EXERCISE DIRECTIONS
The expected answer is the data below, retyped exactly.

THE DATA
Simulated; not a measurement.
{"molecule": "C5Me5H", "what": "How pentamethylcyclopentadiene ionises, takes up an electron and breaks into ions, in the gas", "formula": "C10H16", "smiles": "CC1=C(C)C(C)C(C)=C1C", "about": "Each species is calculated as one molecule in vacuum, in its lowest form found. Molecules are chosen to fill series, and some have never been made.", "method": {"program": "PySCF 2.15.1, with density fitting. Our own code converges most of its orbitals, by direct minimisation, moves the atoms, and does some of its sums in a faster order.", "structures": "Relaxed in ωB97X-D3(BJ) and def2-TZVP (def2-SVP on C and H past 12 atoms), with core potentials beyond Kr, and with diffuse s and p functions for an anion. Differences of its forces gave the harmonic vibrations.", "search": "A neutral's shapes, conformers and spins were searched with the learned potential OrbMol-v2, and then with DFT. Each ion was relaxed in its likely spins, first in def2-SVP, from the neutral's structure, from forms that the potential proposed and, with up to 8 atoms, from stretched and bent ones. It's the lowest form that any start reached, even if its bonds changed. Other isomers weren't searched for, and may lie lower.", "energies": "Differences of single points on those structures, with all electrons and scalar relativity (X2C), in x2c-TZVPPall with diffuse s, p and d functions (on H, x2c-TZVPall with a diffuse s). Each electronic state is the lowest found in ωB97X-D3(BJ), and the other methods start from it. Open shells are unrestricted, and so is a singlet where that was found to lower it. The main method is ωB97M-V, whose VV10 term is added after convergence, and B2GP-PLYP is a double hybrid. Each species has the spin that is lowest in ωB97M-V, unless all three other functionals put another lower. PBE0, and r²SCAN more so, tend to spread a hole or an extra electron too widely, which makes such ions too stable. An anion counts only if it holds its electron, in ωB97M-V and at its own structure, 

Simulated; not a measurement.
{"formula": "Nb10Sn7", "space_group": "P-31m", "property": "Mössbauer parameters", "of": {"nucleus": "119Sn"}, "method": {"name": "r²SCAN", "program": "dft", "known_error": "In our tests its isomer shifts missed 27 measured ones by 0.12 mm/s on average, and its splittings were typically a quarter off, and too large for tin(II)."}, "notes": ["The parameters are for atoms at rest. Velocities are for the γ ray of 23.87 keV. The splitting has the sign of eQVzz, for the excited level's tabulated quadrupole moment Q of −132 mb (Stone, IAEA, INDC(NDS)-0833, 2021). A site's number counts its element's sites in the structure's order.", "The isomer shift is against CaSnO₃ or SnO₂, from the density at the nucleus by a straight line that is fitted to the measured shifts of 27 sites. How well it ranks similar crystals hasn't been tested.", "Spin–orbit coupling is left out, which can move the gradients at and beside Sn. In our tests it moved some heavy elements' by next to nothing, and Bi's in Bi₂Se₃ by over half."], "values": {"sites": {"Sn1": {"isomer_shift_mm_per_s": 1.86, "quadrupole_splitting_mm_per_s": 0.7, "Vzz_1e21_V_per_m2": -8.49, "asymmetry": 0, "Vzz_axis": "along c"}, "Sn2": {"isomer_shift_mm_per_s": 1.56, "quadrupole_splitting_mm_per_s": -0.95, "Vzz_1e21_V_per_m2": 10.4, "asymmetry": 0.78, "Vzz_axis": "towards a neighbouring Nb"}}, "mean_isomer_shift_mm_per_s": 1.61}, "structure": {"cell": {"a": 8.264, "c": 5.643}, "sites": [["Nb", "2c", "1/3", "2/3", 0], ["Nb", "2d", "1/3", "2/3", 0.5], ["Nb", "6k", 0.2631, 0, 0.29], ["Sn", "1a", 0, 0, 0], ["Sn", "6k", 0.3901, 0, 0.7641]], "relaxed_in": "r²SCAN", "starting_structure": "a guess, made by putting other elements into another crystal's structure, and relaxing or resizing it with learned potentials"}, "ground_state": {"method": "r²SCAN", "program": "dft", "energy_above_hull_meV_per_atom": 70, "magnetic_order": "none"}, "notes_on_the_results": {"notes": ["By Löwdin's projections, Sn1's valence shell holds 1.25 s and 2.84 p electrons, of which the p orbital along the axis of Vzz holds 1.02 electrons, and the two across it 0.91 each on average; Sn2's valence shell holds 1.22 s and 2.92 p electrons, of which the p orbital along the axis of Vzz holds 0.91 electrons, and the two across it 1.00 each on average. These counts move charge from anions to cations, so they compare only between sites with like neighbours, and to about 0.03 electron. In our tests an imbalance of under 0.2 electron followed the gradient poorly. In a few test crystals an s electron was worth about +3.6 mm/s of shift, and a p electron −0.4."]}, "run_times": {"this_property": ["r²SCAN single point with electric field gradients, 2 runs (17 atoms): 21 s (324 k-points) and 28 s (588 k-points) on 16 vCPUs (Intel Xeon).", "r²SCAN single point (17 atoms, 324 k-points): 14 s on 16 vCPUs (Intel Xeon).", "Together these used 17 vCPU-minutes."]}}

RESULT OF THE EXERCISE
Simulated; not a measurement.
{"molecule": "C5Me5H", "what": "How pentamethylcyclopentadiene ionises, takes up an electron and breaks into ions, in the gas", "formula": "C10H16", "smiles": "CC1=C(C)C(C)C(C)=C1C", "about": "Each species is calculated as one molecule in vacuum, in its lowest form found. Molecules are chosen to fill series, and some have never been made.", "method": {"program": "PySCF 2.15.1, with density fitting. Our own code converges most of its orbitals, by direct minimisation, moves the atoms, and does some of its sums in a faster order.", "structures": "Relaxed in ωB97X-D3(BJ) and def2-TZVP (def2-SVP on C and H past 12 atoms), with core potentials beyond Kr, and with diffuse s and p functions for an anion. Differences of its forces gave the harmonic vibrations.", "search": "A neutral's shapes, conformers and spins were searched with the learned potential OrbMol-v2, and then with DFT. Each ion was relaxed in its likely spins, first in def2-SVP, from the neutral's structure, from forms that the potential proposed and, with up to 8 atoms, from stretched and bent ones. It's the lowest form that any start reached, even if its bonds changed. Other isomers weren't searched for, and may lie lower.", "energies": "Differences of single points on those structures, with all electrons and scalar relativity (X2C), in x2c-TZVPPall with diffuse s, p and d functions (on H, x2c-TZVPall with a diffuse s). Each electronic state is the lowest found in ωB97X-D3(BJ), and the other methods start from it. Open shells are unrestricted, and so is a singlet where that was found to lower it. The main method is ωB97M-V, whose VV10 term is added after convergence, and B2GP-PLYP is a double hybrid. Each species has the spin that is lowest in ωB97M-V, unless all three other functionals put another lower. PBE0, and r²SCAN more so, tend to spread a hole or an extra electron too widely, which makes such ions too stable. An anion counts only if it holds its electron, in ωB97M-V and at its own structure, 

Simulated; not a measurement.
{"formula": "Nb10Sn7", "space_group": "P-31m", "property": "Mössbauer parameters", "of": {"nucleus": "119Sn"}, "method": {"name": "r²SCAN", "program": "dft", "known_error": "In our tests its isomer shifts missed 27 measured ones by 0.12 mm/s on average, and its splittings were typically a quarter off, and too large for tin(II)."}, "notes": ["The parameters are for atoms at rest. Velocities are for the γ ray of 23.87 keV. The splitting has the sign of eQVzz, for the excited level's tabulated quadrupole moment Q of −132 mb (Stone, IAEA, INDC(NDS)-0833, 2021). A site's number counts its element's sites in the structure's order.", "The isomer shift is against CaSnO₃ or SnO₂, from the density at the nucleus by a straight line that is fitted to the measured shifts of 27 sites. How well it ranks similar crystals hasn't been tested.", "Spin–orbit coupling is left out, which can move the gradients at and beside Sn. In our tests it moved some heavy elements' by next to nothing, and Bi's in Bi₂Se₃ by over half."], "values": {"sites": {"Sn1": {"isomer_shift_mm_per_s": 1.86, "quadrupole_splitting_mm_per_s": 0.7, "Vzz_1e21_V_per_m2": -8.49, "asymmetry": 0, "Vzz_axis": "along c"}, "Sn2": {"isomer_shift_mm_per_s": 1.56, "quadrupole_splitting_mm_per_s": -0.95, "Vzz_1e21_V_per_m2": 10.4, "asymmetry": 0.78, "Vzz_axis": "towards a neighbouring Nb"}}, "mean_isomer_shift_mm_per_s": 1.61}, "structure": {"cell": {"a": 8.264, "c": 5.643}, "sites": [["Nb", "2c", "1/3", "2/3", 0], ["Nb", "2d", "1/3", "2/3", 0.5], ["Nb", "6k", 0.2631, 0, 0.29], ["Sn", "1a", 0, 0, 0], ["Sn", "6k", 0.3901, 0, 0.7641]], "relaxed_in": "r²SCAN", "starting_structure": "a guess, made by putting other elements into another crystal's structure, and relaxing or resizing it with learned potentials"}, "ground_state": {"method": "r²SCAN", "program": "dft", "energy_above_hull_meV_per_atom": 70, "magnetic_order": "none"}, "notes_on_the_results": {"notes": ["By Löwdin's projections, Sn1's valence shell holds 1.25 s and 2.84 p electrons, of which the p orbital along the axis of Vzz holds 1.02 electrons, and the two across it 0.91 each on average; Sn2's valence shell holds 1.22 s and 2.92 p electrons, of which the p orbital along the axis of Vzz holds 0.91 electrons, and the two across it 1.00 each on average. These counts move charge from anions to cations, so they compare only between sites with like neighbours, and to about 0.03 electron. In our tests an imbalance of under 0.2 electron followed the gradient poorly. In a few test crystals an s electron was worth about +3.6 mm/s of shift, and a p electron −0.4."]}, "run_times": {"this_property": ["r²SCAN single point with electric field gradients, 2 runs (17 atoms): 21 s (324 k-points) and 28 s (588 k-points) on 16 vCPUs (Intel Xeon).", "r²SCAN single point (17 atoms, 324 k-points): 14 s on 16 vCPUs (Intel Xeon).", "Together these used 17 vCPU-minutes."]}}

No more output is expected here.